Lucky Gore: WWE Wins With A Real Punch And Accidental Blood
On last night's WWE Raw, something happened that's fairly unusual in the world of wrestling: one guy hit another guy.
After a WrestleMania date with The Rock, John Cena has been thrown into a feud with the newly signed Brock Lesnar. They opened the show last night with a staredown that quickly escalated into a fight, but this fight was not like other fights. Watch Lesnar's first punch after spearing Cena: a right hand directly in his grill. When the two were pulled apart, Cena's mouth was bloody. By all indications, this was an accident.
Wrestling punches are usually loud and theatrical, the wrestler stomping the mat to create a concussion as he curls and pulls his fist at the last millisecond before contact. But this was more of an MMA punch, which makes sense: Lesnar re-debuted in WWE just last week after a four-year career in UFC. Watching the video, Lesnar realizes he made solid contact. Successive punches are even more phony than normal. He avoids the face altogether.

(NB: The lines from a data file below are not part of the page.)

Computed values

| compound | case | method | remark | log10 of the prefactor of the reaction from the adsorbed state in s⁻¹ (250 °C) | log10 of the rate constant of the reaction from the adsorbed state in s⁻¹ (250 °C) |
|---|---|---|---|---|---|
| amorphous SiO2 with 4.1 OH/nm² | reaction O-H* + Ru(EtCp)2 → O-Ru(EtCp)* + EtCpH (Ru(EtCp)2 = bis(ethylcyclopentadienyl)ruthenium) at a full inhibitor layer of butyltrihydroxysilane (bound by Si(nBu)(OH)3 + H* → SiC4H11O2* + H2O; 2.8 per nm²), cell footprint 1.45 nm², gas pressure set to 10 Pa | transition-state theory on r2SCAN+rVV10 | not checked against measurements; from a constrained structure, not a true saddle; one patch of a glass that a learned potential made; the slab has a lower form; with estimated vibrations | 11.1 | -18.0 |
| bare Ru(0001) | reaction [C3H9OSi]* + Hf(NMe2)4 → NMe2* + [C3H9OSi]Hf(NMe2)3* (Hf(NMe2)4 = tetrakis(dimethylamido)hafnium) at a full inhibitor layer of methoxytrimethylsilane (bound by SiMe3(OMe) → SiC4H11O* + ½ H2; 2.5 per nm²), 1.57 nm² cell, gas at 10 Pa | transition-state theory on r2SCAN+rVV10 | not checked against measurements; from a constrained structure, not a true saddle; with estimated vibrations | 8.6 | -1.4 |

Calculated properties

With DFT (PBE), we obtain for a nanosheet of tungsten(IV) sulfide (WS2) (-0.75% biaxial strain in its plane) an ionization energy of 5.69 eV.

Calculations on a nanosheet of HfZrSe4 (hafnium zirconium selenide) (+1% uniaxial strain along a shortest lattice vector) with HSE06 hybrid DFT yield an ionization energy of 5.90 eV.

When K2Sn2O3 (space group R-3m) is calculated with LDA, the highest Γ-point phonon frequency of the simulation cell is 726.3 cm⁻¹.
We ran AM05 on LiBiBa6N2 (space group P-6m2) and found that its highest Γ-point phonon frequency of the simulation cell is 418.5 cm⁻¹ and its alloy formation enthalpy from the P63/mmc parent compounds LiBa3N and BiBa3N is 38.35 meV/atom.
We ran PBE on Ag2InGaSe4 (space group I-4) and found that its highest Γ-point phonon frequency of the simulation cell is 219.1 cm⁻¹ and its alloy formation enthalpy from the I-42d parent compounds AgGaSe2 and AgInSe2 is 0.810 meV/atom.
We ran PET-MAD-S 1.6 (machine-learned potential) on TaP (space group I4_1md) and found that its highest Γ-point phonon frequency of the simulation cell is 388.9 cm⁻¹.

{"compound": "H-terminated Si(110) with one H per top-layer Si atom", "system": "etch step I(g) → I (on its neighbour Si), with the surface's Si-Si parted (the first reaction of I• near the Si-Si chain bond of (*Si)(*SiH)2SiI), surface area of 1.25 nm² per cell", "method": "r²SCAN+rVV10", "remark": "not checked against measurements; without the halogen atom's spin-orbit coupling", "adsorption energy before reaction (negative if bound) [eV]": -0.49, "reaction energy (from the separated reactants to the product) [eV]": -0.41}
{"compound": "α-quartz SiO2(0001) with 9.7 geminal silanols per nm²", "system": "etch step (*O)2SiF2 + COF2(g) → (*O)SiF3 + *OCOF (COF2 breaking the Si-O back bond), 1.44 nm² cell", "method": "RPBE//r²SCAN+rVV10", "remark": "not checked against measurements", "adsorption energy before reaction (negative if bound) [eV]": 0.03, "reaction energy (from the separated reactants to the product) [eV]": 1.78}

Missed spots do happen—one knock on Lesnar during his first WWE go-round was that they happened a little too often. But last night's mishap put the WWE in a strange spot. In recent years, as a move away from the Attitude Era legacy and toward more family-friendly programming (Linda McMahon's Senate bid being a prime mover), blood has become a rarity. The culture of blading is cyclical: it was a crucial part of regional federations, then made a huge comeback in the late '90s as the WWE co-opted the success of ECW and Japanese wrestling. But these days, it's mostly saved for pay-per-views.
It's almost laughable, that arbitrary taboo. Show as many piledrivers powerbombs as you want, each of which would logically end in paralysis. Smash metal folding chairs across a guy's head—no problem. But a little blood, the only visible sign that these choreographed assaults are actually doing damage, and all of a sudden that TV-PG rating is in jeopardy.
So under normal circumstances, an accidental bloodletting would mean the production truck avoiding replays. But here was the WWE, their biggest star flashing a red smile, with two hours left to go in the show and countless replays to be shown. This is their biggest storyline, one that's going to last at least a month, and there was no way to avoid revisiting a backstage-clearing brawl between Cena and Lesnar. They dutifully showed replays throughout the show (noticeably clashing in tone with the preteen-appealing antics of Raw guest stars The Three Stooges), and the whole thing turned into a happy accident for the company. A real payoff for a real punch means real drama going forward, and the WWE unwittingly had a true "holy shit" moment—semi-unscripted.